In today’s fast-paced world, time is premium and thus, convenience is key. Globally, a rise in clean label claims across multiple F&B, including soups, prepared meals and sauces, is being witnessed and there is a demand for these products. Equally popular are syrups and pre-mixes for bartenders, who love to jazz up their cocktails in a jiffy, using these.
Hotels and restaurants, which do volume business, are under constant pressure to simultaneously improve delivery speed and reduce costs, all, while providing quality. Furthermore, with shortage of trained manpower, rising labour costs and the discerning consumer demands for exceptional food served quickly, chefs are facing challenges, as never before.
Preparing food “from scratch” is more often considered counterproductive and impractical, and traded for the use of “convenience foods.” Innovation in the food service industry is a combination of technological innovation and knowledge. Innovative, integrated food solution companies offer the entire spectrum of food solutions – soups, marinades, cream toppings, sauces, dips, sprinklers, gravy bases, etc.
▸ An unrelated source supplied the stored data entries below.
Relaxed structures: PbAs

A uniaxial stress strained PbAs along [001]. Positive strain is tensile. The atoms and the rest of the lattice relaxed, so that the only stress is the imposed one.

PbAs (C2/m), -1.5% uniaxial strain along [001], relaxed in r2SCAN+rVV10 (VASP):
{"group": "C2/m", "cell": {"a": 16.6, "b": 4.318, "c": 10.075, "beta": 98.38}, "sites": [["As", "4i", 0.0644, 0, 0.5745], ["As", "4i", 0.1239, 0.5, 0.9177], ["As", "4i", 0.1421, 0.5, 0.1612], ["Pb", "4i", 0.016, 0, 0.8325], ["Pb", "4i", 0.1518, 0.5, 0.4854], ["Pb", "4i", 0.2476, 0, 0.2299]]}

PbAs (C2/m), -1.5% uniaxial strain along [001], relaxed in rev-vdW-DF2 (Quantum ESPRESSO):
{"group": "C2/m", "cell": {"a": 16.574, "b": 4.368, "c": 10.113, "beta": 97.19}, "sites": [["As", "4i", 0.0652, 0, 0.5732], ["As", "4i", 0.1231, 0.5, 0.9188], ["As", "4i", 0.1375, 0.5, 0.1649], ["Pb", "4i", 0.0156, 0, 0.8327], ["Pb", "4i", 0.1545, 0.5, 0.4851], ["Pb", "4i", 0.2451, 0, 0.23]]}

PbAs (C2/m), -3% uniaxial strain along [001], relaxed in r2SCAN+rVV10 (VASP):
{"group": "C2/m", "cell": {"a": 16.648, "b": 4.334, "c": 9.921, "beta": 97.77}, "sites": [["As", "4i", 0.0646, 0, 0.5729], ["As", "4i", 0.123, 0.5, 0.916], ["As", "4i", 0.1419, 0.5, 0.1625], ["Pb", "4i", 0.0157, 0, 0.8333], ["Pb", "4i", 0.1518, 0.5, 0.4835], ["Pb", "4i", 0.2468, 0, 0.2306]]}

PbAs (C2/m), -3% uniaxial strain along [001], relaxed in rev-vdW-DF2 (Quantum ESPRESSO):
{"group": "C2/m", "cell": {"a": 16.645, "b": 4.386, "c": 9.959, "beta": 96.74}, "sites": [["As", "4i", 0.0652, 0, 0.572], ["As", "4i", 0.122, 0.5, 0.916], ["As", "4i", 0.1373, 0.5, 0.1652], ["Pb", "4i", 0.0149, 0, 0.8332], ["Pb", "4i", 0.1544, 0.5, 0.4841], ["Pb", "4i", 0.2439, 0, 0.2302]]}

PbAs (C2/m), -4.5% uniaxial strain along [001], relaxed in r2SCAN+rVV10 (VASP):
{"group": "C2/m", "cell": {"a": 16.688, "b": 4.355, "c": 9.768, "beta": 97.1}, "sites": [["As", "4i", 0.0648, 0, 0.571], ["As", "4i", 0.122, 0.5, 0.9136], ["As", "4i", 0.1414, 0.5, 0.1629], ["Pb", "4i", 0.0153, 0, 0.8336], ["Pb", "4i", 0.1521, 0.5, 0.4821], ["Pb", "4i", 0.2455, 0, 0.231]]}

PbAs (C2/m), -4.5% uniaxial strain along [001], relaxed in rev-vdW-DF2 (Quantum ESPRESSO):
{"group": "C2/m", "cell": {"a": 16.694, "b": 4.409, "c": 9.805, "beta": 96.06}, "sites": [["As", "4i", 0.0654, 0, 0.5699], ["As", "4i", 0.121, 0.5, 0.9131], ["As", "4i", 0.1365, 0.5, 0.1652], ["Pb", "4i", 0.0144, 0, 0.8333], ["Pb", "4i", 0.1549, 0.5, 0.4833], ["Pb", "4i", 0.2423, 0, 0.2301]]}

PbAs (C2/m), -4.5% uniaxial strain along [001], other dimensions held, relaxed in r2SCAN+rVV10 (VASP):
{"group": "C2/m", "cell": {"a": 16.541, "b": 4.303, "c": 9.769, "beta": 98.65}, "sites": [["As", "4i", 0.0654, 0, 0.5737], ["As", "4i", 0.1225, 0.5, 0.9126], ["As", "4i", 0.1411, 0.5, 0.1618], ["Pb", "4i", 0.0139, 0, 0.8321], ["Pb", "4i", 0.1512, 0.5, 0.4807], ["Pb", "4i", 0.2464, 0, 0.2312]]}

PbAs (C2/m), -4.5% uniaxial strain along [001], other dimensions held, relaxed in rev-vdW-DF2 (Quantum ESPRESSO):
{"group": "C2/m", "cell": {"a": 16.528, "b": 4.347, "c": 9.805, "beta": 97.49}, "sites": [["As", "4i", 0.066, 0, 0.5727], ["As", "4i", 0.1214, 0.5, 0.9129], ["As", "4i", 0.1362, 0.5, 0.1647], ["Pb", "4i", 0.0129, 0, 0.8321], ["Pb", "4i", 0.1544, 0.5, 0.4819], ["Pb", "4i", 0.2435, 0, 0.23]]}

The list of offerings is endless and the products versatile.
Armed with innovation, quality and service, most well-known F&B solution companies, thus help grow the F&B business, by meeting needs of the ever-expanding industry. Enabling chefs to balance efficiency, speed, quality and consistency, these companies want to act as facilitators. Thus, chefs need not be putting their energies and efforts into time-consuming mundane tasks or spending long hours over a cooking range.

Yet, most of the F&B industry does not view these offerings, too favourably. Most chefs, pride themselves for being kitchen magicians and do not approve the use of these and vehemently stay away from these products, preferring to make their own sauces, stocks et al. And it is not as if the quality of these solutions is questionable. It is just that, freshness is something chefs are fastidious about and are not willing to turn to any shortcuts, where freshness is compromised.
Executive chef Arun Sundararaj, Taj Mahal Hotel, New Delhi, says, “We, constantly endeavour to present our guests with unique culinary experiences. For our signature dishes, we particularly focus on creativity and innovation, freshness of ingredients and authenticity of the recipe and taste. We don’t make use of readymade F&B solutions per se. However, we create our own base sauces and creams like home-made mayonnaise, gravies, tomato-based ketchups, even homemade ice-creams.”
Others, create their signature dishes using some of these “secret ingredients” but prefer not to wax eloquent about it. There are yet other chefs, who have cleverly embraced this trend and use these food solutions, sparingly and skillfully, never compromising on the quality of their food. And just because a sauce is ready-made, doesn’t mean chefs can’t add their own ingredients. That’s where his knowledge and ability to innovate, comes in.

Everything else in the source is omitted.